As leaders, we are focused mostly on transforming conflict into positive action so that everyone can move forward together. That work is good and needed. But have you considered the conflict of everyone agreeing without question or challenge?

Conflict of Agreement

I remember meetings when project decisions moved forward without question to only be confronted after the meeting by persons who were disappointed and upset. When I asked why there were no questions for clarity or challenges to the decisions, I received answers like, “I didn’t want people to think that I was disagreeing with them,” or “I didn’t want to rock the boat.” As a leader, have you considered the conflict created when people say they agree but do not want what has been agreed upon?”  

Abilene Paradox

This kind of conflict is called the Abilene Paradox. The paradox arises when a group of people collectively decide on a course of action that is opposite to the information or research they have in front of them. It involves a common breakdown of trust and communication in which each member mistakenly believes that his or her own thoughts, feelings, or knowledge is counter to the group’s thoughts, feelings, and knowledge. People even give support for an outcome they do not want. They don’t want to “rock the boat.” They don’t want to go against group decisions. 

Leading into and through conflict means not only assisting people through disagreements but recognizing that agreements might also be a problem in unhealthy group dynamics. 

Are You Going to Abilene?

The Paradox was named by Dr. Jerry B. Harvey, professor emeritus of management science at The George Washington University in Washington, D.C. Dr. Harvey tells the story of visiting his in-laws in Coleman, Texas on a hot summer afternoon in the late 1950s. The family had gathered on the porch, staying cool by sitting in front of a fan and sipping lemonade. While playing dominoes, Harvey’s father-in-law suggested that they take a trip to Abilene for dinner. Abilene was fifty-three miles away. 

Harvey’s wife said, “Sounds like a great idea.” 

And Harvey, despite having reservations about the drive because of its length and the heat, thinking that his preferences must be out-of-step with the group said, “Sounds good to me. I just hope your mother wants to go.” 

His mother-in-law then said, “Of course I want to go. I haven’t been to Abilene in a long time.”

Going Along for the Ride

Harvey said the drive was hot, dusty, and long in an unairconditioned car. When they arrived at the cafeteria, the food was as bad as the drive. When they finally got back home four hours later, exhausted from the 106-mile round trip, Harvey dishonestly said, “It was a great trip, wasn’t it?” 

His mother-in-law said that she would have rather stayed home but went along since the other three were so enthusiastic. 

Harvey said, “I really didn’t want to go either. I only went to satisfy the rest of you.” 

His wife said, “I just went along to keep you happy. It was crazy to want to go out in the heat like that.” 

Then Harvey’s father-in-law said, “I only suggested it because I thought all of you were bored.” 

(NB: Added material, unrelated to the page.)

Relaxed structures: TiNb3Al2C2

In TiNb3Al2C2, one Al atom in 8 (next to 6 Al, 3 Nb and 3 Ti) was replaced by Zn or Ge. All runs used one cell of 32 atoms, in which the atoms and the lattice relaxed.

TiNb3Al2C2 (P3m1), relaxed in PBEsol (GPAW):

They all sit back perplexed that they together decided to take a trip that no one wanted to take. They each preferred to sit comfortably on the porch, being cooled by a fan, and eating leftovers. But not one of them said so when they thought the others wanted to go to Abilene. 

Hesitant and Reluctant

The Abilene Paradox reveals that people are often hesitant and reluctant to act contrary to their friends or the direction of the group to which they place value. In other words, we create our own stress, based on stories we tell ourselves because we are concerned that we might be rejected by the group if we don’t go along. So, being motivated by the fear of exclusion, we set aside honesty and truth and “travel to Abilene.”  

Real and Phony Conflict

As a leader, you navigate and help transform different forms of conflict. What the Abilene Paradox opens is the possibility of two kinds of conflict, real and phony. On the surface, they look alike. But, like headaches, they have different causes and therefore require different treatment. 

Real conflict occurs when people have real differences. Individuals come to different conclusions based on the information presented. Conflict is often experienced in the struggle between groups who have differing opinions on social issues, different theological viewpoints, or groups seeking support for their projects when funds are limited. 

Learn More 

LeaderCast Episode 208: Peace Is A Big Deal

Leadership and Conflict

Conflict of Agreement

Phony conflict occurs when people agree on the actions they want to take and then do the opposite. The anger, frustration, and blaming behavior that follows is not based on real differences. The conflict arises when a decision that no one believed in or was committed to create anxiety and tension. 

It is a conflict of agreement, not because everyone agrees based on true data, but because they do not want to be contrary to the group. You might find this kind of agreement to avoid the struggle of differing opinions on social issues or different theological viewpoints. People tend to agree to follow the group decision, not because they agree but because they don’t want to lose friends or be perceived as being troublemakers for the group. 

It is often more difficult to lead through the conflict of agreement than the real conflict. As the leader, you can create an atmosphere in which people feel trusted and empowered to speak up with courage and integrity. 

Leading Through a Conflict of Agreement

To lead through the conflict of agreement:

1. Be yourself

God created you and gifted you to lead at a time like this. With humility and without insisting on your own way, trust your instincts. Model integrity and authenticity. 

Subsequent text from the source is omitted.